Task requirements
Read through the listing below, and copy every line where the string "expt" appears.

[[ Records for this task, beginning ]]

DFT results

At the revPBE level, the (110) facet of B2 NiAl in Pm$\bar{3}$m (12.3 Å thick) (remark: doubtful: it includes the strain energy of another functional's geometry) shows an E$_{surf}$ of 1.45 J m⁻². According to MACE-MPA-0 (machine-learned potential), the (110) facet of zinc-blende CdO (10.8 Å thick) has an E$_{surf}$ of 0.71 J m⁻². As measured, CdO (Fm-3m) has a mean surface energy of 0.5 J/m² (rough surface enthalpy from heat of dissolution of powder, heat of solution calorimetry). According to DFT (PBEsol), the (010) surface of Ni2GeSi in Pmc21 (11.3 Å film) has an E$_{surf}$ of 2.24 J m⁻². According to DFT-LDA, the (11-20) surface of WC-type MoN in P-6m2 (10.0 Å film) (remark: doubtful: it includes the strain energy of another functional's geometry) has an E$_{surf}$ of 2.45 J m⁻². At the PET-OMAD-S (machine-learned potential) level, the (10$\bar{1}$0) facet of Ti$_{2}$CN in R$\bar{3}$m (5.2 Å thick) shows an E$_{surf}$ of 3.89 J m⁻². At the DFT (PBE) level, the (100) facet of AlTaO$_{4}$ in C2/m (5.8 Å thick) (remark: doubtful: it includes the strain energy of another functional's geometry) shows an E$_{surf}$ of 0.64 J m⁻². At the r2SCAN meta-GGA level, the (11$\bar{2}$0) facet of Sm-type Li (7.7 Å thick) (remark: doubtful: it includes the strain energy of another functional's geometry) shows an E$_{surf}$ of 0.47 J m⁻². According to SevenNet-0 (machine-learned potential), the (010) facet of GeSi$_{2}$N$_{4}$ in P2$_{1}$/m (7.5 Å thick) has an E$_{surf}$ of 2.32 J m⁻². According to DFT-LDA, the (001) surface of InGaBi2 in P-4m2 (14.2 Å film) has an E$_{surf}$ of 0.35 J m⁻². At the PET-OMat-S (machine-learned potential) level, the (010) facet of RuIr$_{5}$ in C2/m (12.1 Å thick) shows an E$_{surf}$ of 2.86 J m⁻². At the DFT (PBEsol) level, the (11$\bar{2}$0) facet of RuCoAl$_{4}$ in R$\bar{3}$m (8.1 Å thick) (remark: doubtful: it includes the strain energy of another functional's geometry) shows an E$_{surf}$ of 1.66 J m⁻². At the WC level, the (110) facet of Fe$_{2}$PtPd in Pmmm (6.5 Å thick) (remark: doubtful: it includes the strain energy of another functional's geometry) shows an E$_{surf}$ of 2.19 J m⁻². At the r²SCAN+rVV10 level, the (010) facet of FeCoB$_{2}$ in Amm2 (5.7 Å thick) (remark: doubtful: it includes the strain energy of another functional's geometry) shows an E$_{surf}$ of 3.37 J m⁻². According to DFT (PBEsol), the (110) facet of tetragonal GeO$_{2}$ (9.4 Å thick) has an E$_{surf}$ of 1.16 J m⁻². According to rigid-ion Morse (force field), the (010) facet of TiSiO$_{4}$ in Cmmm (9.6 Å thick) has an E$_{surf}$ of 1.78 J m⁻². At the optB88-vdW level, the (110) facet of Nb$_{2}$SiC in P4/mmm (4.8 Å thick) (remark: doubtful: it includes the strain energy of another functional's geometry) shows an E$_{surf}$ of 0.60 J m⁻².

Formula  Space group  System  Functional  Remark  Result  expt.
monoclinic zinc tin oxide (ZnSnO₂)  Pm  at 8 GPa  PBE  -  volume 13.7 Å³ per atom  -
rhombohedral NbSiC₂  R3m  [11̄00], [112̄0] shear strain component = +6.75%  PET-OMAD-S (machine-learned potential)  -  energy relative to the unstrained cell 19.61 meV/atom; shear stress 7.763 GPa  -
α-Ge₃N₄  -  +2% uniaxial strain parallel to [0001]  PBE  doubtful  hole mass (harmonic mean over directions) 1.496 m_e; energy relative to the unstrained cell 3.997 meV/atom  -
trigonal titanium vanadium iodide (TiVI₆)  P3̄1m  +1% uniaxial strain parallel to [0001]  PBE+D3(BJ)  -  magnetic moment 0.33 μB per atom  -
KLaTi2O6  Fm-3m  -  r2SCAN  -  lowest optical phonon at the zone centre (negative if imaginary) -143.1 cm⁻¹  -
tetragonal Ru₂GeSi  P4/mmm  +2% biaxial strain parallel to (110), zero out-of-plane strain  r2SCAN  -  mean distance to the nearest neighbour 2.567 Å; shortest distance from Ru to its first shell of neighbours 2.549 Å; longest distance from Ru to its first shell of neighbours 3.159 Å  -
cubic MnPtNi₆ intermetallic  Fm3̄m  (111)-plane biaxial strain: -1.2%  PBEsol  -  lattice constant a 7.087 Å; density 11.24 g/cm³; mean distance to the nearest neighbour 2.490 Å; shortest distance from Pt to its first shell of neighbours 2.490 Å; longest distance from Pt to its first shell of neighbours 2.522 Å; strain normal to the (111) plane 0.697 %  -
hexagonal tungsten molybdenum sulfide (WMoS₄)  P6̄m2  +1.2% uniaxial strain parallel to [112̄0]  GFN1-xTB (tight binding)  -  calculated smallest direct gap 1.072 eV  unstrained WMoS4 (alloy, P63/mmc): smallest direct gap = 1.85 eV (photoluminescence)
rhombohedral gold aluminum iodide (AuAlI₄)  R3̄m  -  r2SCAN  -  density of states within about 0.2 eV of the Fermi level 0.874 states/eV per atom  -
HfTiN2  P-6m2  -2% biaxial strain in the (11-20) plane  PBEsol  -  lattice constant a 2.993 Å; lattice constant c 5.117 Å; density 10.48 g/cm³; mean distance to the nearest neighbour 2.121 Å; shortest distance from Hf to its first shell of neighbours 2.176 Å; longest distance from Hf to its first shell of neighbours 2.201 Å  -
beta-quartz GeO2  P6222  -  B3LYP  -  calculated smallest direct gap 5.546 eV  GeO2 (rutile, P42/mnm): band gap = 4.68 eV (10 K, optical absorption)
orthorhombic MnCoPdNi intermetallic  Pmmm  (001)-plane biaxial strain: -1%  PBEsol  -  longest distance from Co to its first shell of neighbours 2.578 Å; strain normal to the (001) plane 0.941 %  -
monoclinic In₂TiAlSbAs₃  Cm  -  MACE-MPA-0 (machine-learned potential)  -  formation energy -0.18 eV per atom  -
rhombohedral Pb₄MgSe₃Te₂  R3m  -  GFN1-xTB (tight binding)  -  volume 26.4 Å³ per atom  -
trigonal TaZrCN  P3m1  -  PBEsol  -  density 10.58 g/cm³; mean distance to the nearest neighbour 2.254 Å; lattice constant a 3.061 Å; lattice constant c 5.770 Å; mean distance from the Zr site to its 6 nearest neighbours 2.329 Å  -
AgCrP₂Se₆  -  two-dimensional structure  WC  -  magnetic moment 0.30 μB per atom  -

Computed values

Formula	Space group	Functional	Remark	Formation energy per atom [eV/atom]	measured
NbMoCr₂C₂	P4mm, no. 99	r²SCAN	-	-0.13	-
KInI3	R3	HSE06	-	-1.06	-
InGa₆P₇	R3, no. 146	rSCAN	doubtful: it includes the strain energy of another functional's geometry	-0.49	-
Y₃WHf₃N₈	R3̄m, no. 166	OFR2	doubtful: it includes the strain energy of another functional's geometry	-1.73	-
Sc₂FePt	P4/mmm, no. 123	mBEEF	doubtful: it includes the strain energy of another functional's geometry	-0.75	-
InGaAlTe₃	Cm, no. 8	r2SCAN+D3(BJ)	-	-0.43	-
Mn₂NbGe	Ama2, no. 40	r²SCAN	doubtful: a missing or small moment may come from starting with too little spin, or none	0.09	-
BaTiBi₃	P6₃/mmc, no. 194	r²SCAN	-	-0.54	-
calcium scandium oxide	Cmcm, no. 63	r²SCAN	-	-3.69	-
Ba₂Cu₃AgO₄	C2/m, no. 12	PBEsol+D3(BJ)	-	-1.36	-
TiCoSn	P6₃/mmc, no. 194	r²SCAN	-	-0.23	-
InSb₂S₄Cl	C2/m, no. 12	rev-vdW-DF2	-	-0.61	-
Zr4S3OH4Br4	R3m	SevenNet-l3i5+D3(BJ) (machine-learned potential)	-	-1.41	-
MgFe₄Rh₅	P4/mmm, no. 123	MACE-MPA-0 (machine-learned potential)	-	-0.15	-
HfTiTeS₂Se	P1, no. 1	LDA	doubtful: it includes the strain energy of another functional's geometry	-1.32	-
tin(IV) oxide	Pnma, no. 62	r²SCAN	-	-1.75	SnO2 (rutile, P42/mnm): formation enthalpy -138.8 kcal/mol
{"compound": "H-decorated N vacancy close to the interface of Si3N4 on Si(001)", "system": "Si side of interface 1, d = 0.1 Å", "method": "HISS", "remark": "one site in one model; includes a wider rearrangement of the stack; the same calculation in HSE06 missed its lab check", "transition level above valence band of Si (+2/+1) [eV]": 0.05, "transition level above valence band of Si (+1/0) [eV]": 0.11}
{"compound": "Si dangling bond (O_3≡Si•) near the nitrided SiO2/Si(001) interface", "system": "5.9 Å deep in a-SiO2, measured from interface 1", "method": "HSE06", "remark": "one site in one model; this method missed its lab check", "transition level above valence band of Si (+1/0) [eV]": 0.18}
{"compound": "Si dangling bond back-bonded to three Si atoms near the HfO2/Si(001) interface", "system": "0.7 Å inside the Si from interface 2, where its bottom (001) surface meets HfO2", "method": "HSE06", "remark": "one site in one model; one charge is only metastable; this method failed its lab check", "transition level above valence band of Si (+1/0) [eV]": -0.11}
{"compound": "interstitial H near the interfaces of the HfO2/SiO2 stack on Si(001)", "system": "6.5 Å into Si from interface 1, upper Si(001)/SiO2 interface, 2 Si bonds at q = +1, 1 Si bonds at q = -1", "method": "HISS", "remark": "one site in one model; a metastable level in HSE06; the same calculation in HSE06 missed its lab check", "transition level above valence band of Si (0/-1) [eV]": 0.97}
{"compound": "interstitial H near the interfaces of the Hf0.5Zr0.5O2/SiO2 stack on Si(001)", "system": "0.3 Å into the amorphous SiO2 from interface 4, the lower (001) face of Si against SiO2, bonded to 1 O at charge +1, bonded to 1 Si at charge -1", "method": "HISS", "remark": "one site in one model; one charge is only metastable; the same calculation in HSE06 missed its lab check", "transition level above valence band of Si (+1/0) [eV]": 1.60}
{"compound": "regular Si-Si bond with added H near the interface of Si4O5N2 on Si(001)", "system": "Si side of interface 1, d = 1.0 Å", "method": "r2SCAN", "remark": "one site in one model; one charge is only metastable; the defect moves or rebonds away from this site; the same calculation in HSE06 missed its lab check", "transition level above valence band of Si (0/-1) [eV]": 1.00}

According to HSE06@PBE, ordered MgSe0.5S0.5 (P63mc, hexagonal) has a theoretical smallest direct gap of 3.747 eV.
According to r²SCAN, Pt6Ge2Si (P-62m, hexagonal) (ε_[1-100] = +2%, uniaxial) has an electronic density of states near the Fermi level (within about 0.2 eV) of 0.191 states/eV per atom.
According to GW (G0W0 from LDA), cubic perovskite RbPbBr3 (at 2 gigapascals) has a theoretical smallest direct gap of 2.351 eV.
According to WC, HfCr2N3 (I4/mmm, tetragonal) has a magnetization M of 0.89 μB/atom.
According to MS2, RuNi2Ga (Fm-3m, cubic) (remark: doubtful) has an atomic volume of 12.0 A^3/atom.
According to PET-OMat-S+D3(BJ) (machine-learned potential), Sc2InAlN4 (R-3m, rhombohedral) (under biaxial strain of -1.2% in the (0001) plane) has an atomic volume of 10.6 A^3/atom.
According to PBEsol, VTiTaC3 (I4mm, tetragonal) has a lattice constant a of 3.048 angstrom, a cell parameter along the c axis of 12.86 angstrom, a ρ_calc of 8.774 g/cm^3, a ⟨d_NN⟩ of 2.088 angstrom, a shortest Ti–neighbor distance in the first coordination shell of 2.071 angstrom and a longest center-to-vertex distance in the Ti coordination polyhedron of 2.214 angstrom.
According to r²SCAN, Sc2InAlO6 (P-6m2, hexagonal) has an average electron effective mass of 0.60 m_0.
According to WC, TiCrN (P3m1) (remark: doubtful: the average over energy may be far from the value at the Fermi level itself, and can even change the other way) has an electronic density of states near the Fermi level (within about 0.2 eV) of 0.456 states/eV per atom.
At the r²SCAN level, FeCoCu (P3m1, trigonal) shows a magnetization M of 1.45 μB/atom.
At the PET-OMat-S+D3(BJ) (machine-learned potential) level, litharge (PbO) (under biaxial strain of -0.5% in the (001) plane) shows a lowest zone-center optical phonon frequency (negative if imaginary) of 81.11 1/cm.
At the PBE level, Ba3Zr2SnO9 (P4/mmm, tetragonal) shows an average electron effective mass of 0.43 m_0.
According to PBEsol, Sr2H2ClBr (P4mm) has an atomic volume of 19.9 A^3/atom.
According to PBE, InAlAsBi (Pm, monoclinic) (with the lattice vectors of InAlAsSb) (remark: without LO-TO splitting) has a highest optical phonon frequency at Γ of 323 1/cm.
At the PET-OMAD-S (machine-learned potential) level, LiAlPI (R3m, rhombohedral) shows a K_0 of 20 GPa.
At the PBEsol level, Co10Rh5Ni (Pm, monoclinic) shows an E_f of 0.04 eV atom⁻¹.
At the r²SCAN level, NiCu2Hg (P4/mmm, tetragonal) shows a lowest zone-center optical phonon frequency (negative if imaginary) of 100.5 1/cm.
According to SevenNet-l3i5 (machine-learned potential), InSbTe3 (Immm) has an E_f of -0.15 eV atom⁻¹.
At the LDA level, ScAg2 (I4/mmm, tetragonal) shows an electronic density of states near the Fermi level (within about 0.2 eV) of 0.404 states/eV per atom and an average Fermi velocity of 5.150 10⁵ m/s.
According to PET-OMAD-S+D3(BJ) (machine-learned potential), YSc5GaN7 (Cm, monoclinic) (under biaxial strain of +2.4% in the (001) plane) has an atomic volume of 11.5 A^3/atom.
At the PBEsol level, Li4BaN2 (I41/amd, tetragonal) (under biaxial strain of +1% in the (110) plane) shows a lattice constant a of 3.834 angstrom, a cell parameter along the c axis of 28.31 angstrom, a ρ_calc of 3.083 g/cm^3, a ⟨d_NN⟩ of 2.102 angstrom, a shortest Li–neighbor distance in the first coordination shell of 1.922 angstrom and a longest center-to-vertex distance in the Li coordination polyhedron of 2.264 angstrom.
According to AIREBO (force field), C (Fd-3m, cubic) (under biaxial strain of +1.5% in the (001) plane) has an atomic volume of 5.8 A^3/atom. Measurements on unstrained C (Fd-3m) find a volume of 5.67 Å³/atom (323 K, diffraction).
At the PBE+U level, KNa3EuSn6 (P63/mmc, hexagonal) shows an atomic volume of 31.6 A^3/atom.
According to GW (G0W0 from PBE), CaCdZnS3 (P3m1, trigonal) has a theoretical band gap of 2.52 eV.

Computed values

GGA-PBEsol gives ordered Hf0.5Zr0.5Si0.5Ge0.5O4 (P2) (2 + 2 superlattice) a mean atomic volume of 10 Å^3/atom.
First-principles data

WC gives orthorhombic VFe6Co5 (Cmmm) (remark: doubtful: it includes the strain energy of another functional's geometry) a formation energy of -0.04 eV/atom.
PBE+U gives orthorhombic RbMnF5 (Pmc2_1) a volume of 16.6 Å³/atom.
Experiment gives ScN (Fm-3m) a smallest direct gap of 2.1 eV (rock-salt). r²SCAN predicts that rock-salt scandium(III) nitride has a theoretical smallest direct gap of 1.243 eV.
PBE gives monoclinic Hf3Zr2N5 (C2/m) (-0.8% uniaxial strain along [001]) a longest distance from Hf to its first shell of neighbours of 2.283 Å and a mean transverse strain of 0.183 %.
Experiment gives unstrained TiN (Fm-3m) a volume of 9.49 Å³/atom (diffraction). PET-MAD-S 1.6 (machine-learned potential) gives rock-salt TiN (Fm-3m) (+1.5% uniaxial strain along [111]) a volume of 9.6 Å³/atom.
PBEsol gives orthorhombic HfSnO4 (P2_12_12) (remark: doubtful: the cells may differ in a second way, such as a distortion that only some of them made, so their differences needn't come from the stated change) a theoretical smallest direct gap of 3.045 eV.
PBEsol gives orthorhombic ZrTiSi4 (F222) (+1.6% biaxial strain in the (010) plane) a volume of 15.5 Å³/atom.
Experimentally, Ni (Fm-3m) has a volume of 10.94 Å³/atom (293 K, diffraction). EAM (force field) predicts that fcc nickel has a volume of 10.9 Å³/atom.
[r2SCAN+rVV10] IrVSe4 (space group C2/m): net magnetic moment μ = 0.15 μB/atom
[LDA] SnP (space group R-3m): atomic volume = 25.2 Å^3/atom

Simulation summary

crystal, symmetry, functional, remark, ΔEf [eV/atom]
RbKO, P4/nmm, PBEsol, -, -0.94
La2AgCuAs4, P-4m2, MACE-MPA-0 (machine-learned potential), -, -0.83
SnGeSi2Se8, Pmmm, MACE-MPA-0 (machine-learned potential), -, -0.04
ZrNbTa2Si4, Pmmm, PET-OMat-S (machine-learned potential), -, -0.31
Zn4Se3Te, Pmm2, PBEsol+D3(BJ), doubtful: it includes the strain energy of another functional's geometry, -0.51
HfZrO4, Cmmm, PW91, -, -3.55
Mg4SnSiO8, F-43m, PBE, -, -2.49
Sr2SnTiO6, P4mm, PBEsol, doubtful: it includes the strain energy of another functional's geometry, -2.75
DFT results

compound	space group	functional	result
triclinic C16H17F3N2O2	P-1, no. 2	DFT-HSE06	theoretical Eg (direct) 3.38 eV; theoretical band gap with SOC 3.36 eV
PbMnO3	P2/c	DFT-HSE06	theoretical Eg (direct) 0.15 eV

Calculated properties

Crystal & Symmetry & System & Method & Remark & Work function [eV] & expt. \\
\hline
BaIr$_2$Sn$_2$ & - & (010)-oriented film, about 12 Å thick, orientation given in the ordered crystal's axes, with lead in place of the outermost tin & r2SCAN meta-GGA & - & 3.7 & - \\
CaCo$_4$Sn$_6$ & - & (001)-oriented film, about 9 Å thick, orientation given in the ordered crystal's axes, with lead in place of the outermost tin & DFT (PBEsol) & - & 4.3 & - \\
Li$_4$BaBi$_2$(10$\bar{1}$0) & R$\bar{3}$m & 4.2 Å thick & r²SCAN+D3(BJ) & doubtful: the cells may differ in a second way, such as a distortion that only some of them made, so their differences needn't come from the stated change & 2.5 & - \\
Ni$_2$Si (dinickel silicide) & Pmmn & (010) slab, 3.8 Å thick & r2SCAN meta-GGA & - & 5.0 & Ni2Si (Pnma): work function = 4.94 eV \\
Ti$_5$Ru$_6$As & - & (001)-oriented film, about 13 Å thick, orientation given in the ordered crystal's axes, with hafnium in place of the outermost titanium & SG4 & - & 4.3 & - \\
YSc$_4$Pd$_5$(101) & P4/mmm & 13.0 Å thick & r2SCAN meta-GGA & - & 3.6 & - \\
Nb3V & Fm-3m & (110) surface, 9.1 Å film & optB88-vdW & - & 4.2 & - \\
Nb$_4$Sn$_3$(101) & I4/mmm & 3.5 Å thick & r2SCAN meta-GGA & - & 3.7 & - \\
- monoclinic ZnGe2F6 in C2/c: r2SCAN+rVV10 nearest neighbours (Ge–F) 1.80 Å, nearest neighbours (Zn–F) 1.96 Å
- monoclinic Cu3Au4Al2 in C2/m: r²SCAN states at the Fermi level 0.27 per eV per atom
- Rh10As4P in R-3m: r²SCAN field gradient Vzz (P) -1.69 ×10²¹ V/m², field gradient's asymmetry (P) 0.00
- hexagonal RhAl6Si2 in P-62m: r²SCAN field gradient Vzz (Rh) 7.64 ×10²¹ V/m², field gradient's asymmetry (Rh) 0.00, field gradient Vzz (Si) 1.32 ×10²¹ V/m², field gradient's asymmetry (Si) 0.00
- tetragonal AgInI4 in I-4: r2SCAN+rVV10 distance to the next valence band 0.00 eV
- cubic perovskite AgNiF3 in Pm-3m: r2SCAN+U gap slope with pressure -3.5 meV/GPa, theoretical gap slope with log volume 0.36 eV, theoretical least direct gap slope with log volume 1.63 eV, log moment slope with log volume 0.06, hydrostatic bulk modulus 103 GPa
- orthorhombic KCdRhF6 in Imma: r²SCAN field gradient Vzz (Rh) 6.23 ×10²¹ V/m², field gradient's asymmetry (Rh) 0.02
- orthorhombic La2Cu3 in Cmcm: r²SCAN formation energy -0.2 eV/atom
- PdAgAu in I4mm: r²SCAN mean interband ε2 from 800 to 2500 nm 17
- hexagonal Sr2Au6Si3 in P-62m: r²SCAN shear modulus 26.8 GPa, Young's modulus 72.6 GPa, Poisson ratio 0.35, density 10.5 g/cm³, hydrostatic bulk modulus 82.4 GPa, universal anisotropy index 0.90
- tetragonal Cu4Zn8Sn in I4/mmm: r²SCAN elastic constant (C11) 158 GPa, elastic constant (C12) 64.1 GPa, elastic constant (C13) 83.6 GPa, elastic constant (C33) 135 GPa, elastic constant (C44) 3.7 GPa, elastic constant (C66) 1.7 GPa
- cubic Cs2EuSnCl6 in Fm-3m: r2SCAN+rVV10 energy above hull 48 meV/atom, cohesive energy 3.67 eV/atom, density 3.60 g/cm³, formation energy with spin-orbit coupling -2.141 eV/atom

Computed values

A two-dimensional (2D) nanosheet of ordered Sn$_{0.5}$Ge$_{0.5}$Te (bilayer, parallel stacking, Sn above subsurface Te) was studied in mTASK (remark: doubtful), where its WF equals 4.68 eV.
First-principles data

crystal, space group, experiment, theory, enthalpy of formation [eV per atom]
L12 Cu₃Zn, -, Cu3Zn (phase not stated): formation enthalpy -0.0781 eV/atom (298 K), r²SCAN, -0.1
RbMgAcCl₆, No. 163, -, r2SCAN+rVV10, -2.5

[[ Records for this task, end ]]

Exercise result
Formula  Space group  System  Functional  Remark  Result  expt.
Crystal & Symmetry & System & Method & Remark & Work function [eV] & expt. \\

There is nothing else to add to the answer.